New York City's wild mayoral primary campaign hurtled to the voting booth on Sept. 10 as New Yorkers began the process of replacing the man who has led their city for 12 years.
Mayor Michael Bloomberg never offered an endorsement in the race, but the primary campaigns largely were defined by his legacy. The Republican mayoral hopefuls were largely promising to maintain his policies, while the Democrats offered a sharply different approach.
Public advocate Bill de Blasio, pitched himself as the cleanest break with the current administration. And while just weeks ago his campaign was an afterthought, he surged to 40 percent – or close to it – in the Democratic primary held on Tuesday.
Early Sept. 11, it appeared he may still face a runoff on Oct. 1. With about 98 percent of the precincts counted early Sept. 11, de Blasio had 40.2 percent of the vote. If he says above 40 percent, he wins the nomination. If he falls below, he faces a runoff with former city Comptroller Bill Thompson, who was running second with 26 percent.
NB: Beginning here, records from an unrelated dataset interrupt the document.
Simulation summary

tetragonal Sc2V2GeSi (P4mm), Sb at the Ge position, 1 in every 4 substituted by PBEsol+DMFT -> largest screened d-shell local moment in the paramagnetic phase 0.299 μB, largest unscreened (instantaneous) d-shell local moment 1.908 μB
monoclinic Fe3Ni7 (C2/m), (100) face, 12.4 Å thick by GGA-PBEsol -> magnetic moment 1.3 Bohr magnetons per atom
trigonal In2Al2N3P (P3m1), (11-20) face, 5.1 Å thick by HSE -> calculated direct band gap 1.765 eV
trigonal B3P2Sb (P3m1), neutral antisite B on the P sublattice (site 4 of 4), 48-atom cell, chemical potentials of the pure elements by r²SCAN (remark: doubtful) -> ΔEf 2.9 eV
Ca2Mg3Zn (P63/mmc) by MACE-MPA-0 (machine-learned potential) -> min. optical phonon freq. at Γ (imag. as negative) 66.43 cm^-1
rhombohedral KTiS2 (R3m), (11-20) face, 3.5 Å thick by TM (remark: doubtful: the cell's symmetry or starting geometry may have kept it from a lower structure) -> density of states within about 0.2 eV of the Fermi energy 1.270 states/eV per atom
cubic Rb3CrH6 (Fm-3m), (110) face, 9.3 Å thick by GGA-PBEsol -> EA 2.0 eV
monoclinic PbSn4Se5 (C2/m), (100) face, 18.3 Å thick by r²SCAN (remark: doubtful: the cells may differ in a second way, such as a distortion that only some of them made, so their differences needn't come from the stated change) -> ionization energy 4.6 eV
monoclinic In2Ga3Al3P8 (Pm) by HSE -> calculated max. energy gap near EF 2.158 eV, calculated electronic gap between occupied and empty levels 2.158 eV
Mo5RuPtAl (Pmm2), Ni substituting for Pt, 1 in 4 by r²SCAN -> lattice parameter a 4.902 Å, b lattice parameter 4.930 Å, unit-cell parameter c 4.948 Å, mean dopant–neighbour distance over the 12 closest atoms 2.723 Å, volume change per atom -1.011 %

De Blasio's rise was as sudden as it was unexpected. He benefited from placing his interracial family at the heart of his campaign, connecting with voters over the need for NYPD reforms, and by drawing away voters from Anthony Weiner supporters following the former congressman's latest sexting scandal.
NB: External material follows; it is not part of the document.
Calculated properties

[LAK on r²SCAN geometries] In-Ga-Zn oxide (amorphous, 2:3:1 metal atomic ratio), O atom (bonded to 1 In and 3 Zn at 1.97 to 2.34 Å), defect-free, quenched sample 2 (remark: such values missed their lab check; a learned potential made the glass): quadrupole coupling C_Q of ¹⁷O = -2.85 MHz
[ωB97X-D3(BJ)] gaseous SnCl(OH)⁺, doublet, cation of: chloro(hydroxo)tin: Hirshfeld charge on the Sn atom = 0.98 e, Hirshfeld charge on the Cl atom = 0.04 e, Hirshfeld charge on the hydroxo ligand = -0.02 e, Hirshfeld spin population on the Sn atom = 0.51, Hirshfeld spin population on the Cl atom = 0.22, Hirshfeld spin population on the hydroxo ligand = 0.27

City Council Speaker Christine Quinn, who was bidding to become the city's first female and first openly gay mayor, was in third with about 16 percent of the vote. She had led the polls for most of the year but saw support disappear as her rivals have repeatedly linked her to the bitter debate to let Bloomberg run for a third term in 2009.
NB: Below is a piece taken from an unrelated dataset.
Calculated properties

1. CdSiZn (space group P$\bar{6}$m2, no. 187): SCAN average DOS within approximately ±0.2 eV of the Fermi level 0.367 states/eV per atom
2. Ag$_{2}$PdSn (space group Fm$\bar{3}$m, no. 225): DFT-LDA average DOS within approximately ±0.2 eV of the Fermi level 0.350 states/eV per atom, average Fermi velocity 9.207 10⁵ m/s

The mayor's opponent that year was Thompson, who stunned the political world by nearly upsetting the billionaire incumbent. The race's lone African-American, Thompson had said he is counting on winning the bulk of black and Latino voters to propel him to the runoff.
In a message to supporters of Quinn's campaign through the Gay and Lesbian Victory Fund, president and CEO Chuck Wolfe said on Sept. 10, "There’s no sugar-coating what an emotional loss this is for her, her many supporters and all of us here at the Victory Fund. I’ve known Chris for a long time. She has been a remarkably effective and passionate advocate for LGBT equality and, most importantly, for everyone who calls New York City home. Few people are as committed to anything as Chris is to New York, but I can tell you that all of us at Victory were behind this campaign with all our hearts. We are grateful that you stood with us. "
Comptroller John Liu was bidding to become the city's first Asian-American mayor but has been dogged by a fundraising scandal. He came in at about 7 percent, just ahead of Weiner.
Republicans will look to continue an improbable winning streak in the general election. Though outnumbered by Democrats in the city 6-to-1, the GOP has won the last five mayoral elections. (Bloomberg was an independent running on the Republican line four years ago.)
Joe Lhota, the former MTA chairman who received acclaim for steering the transit agency through Superstorm Sandy last fall, led the polls all campaign and finished first.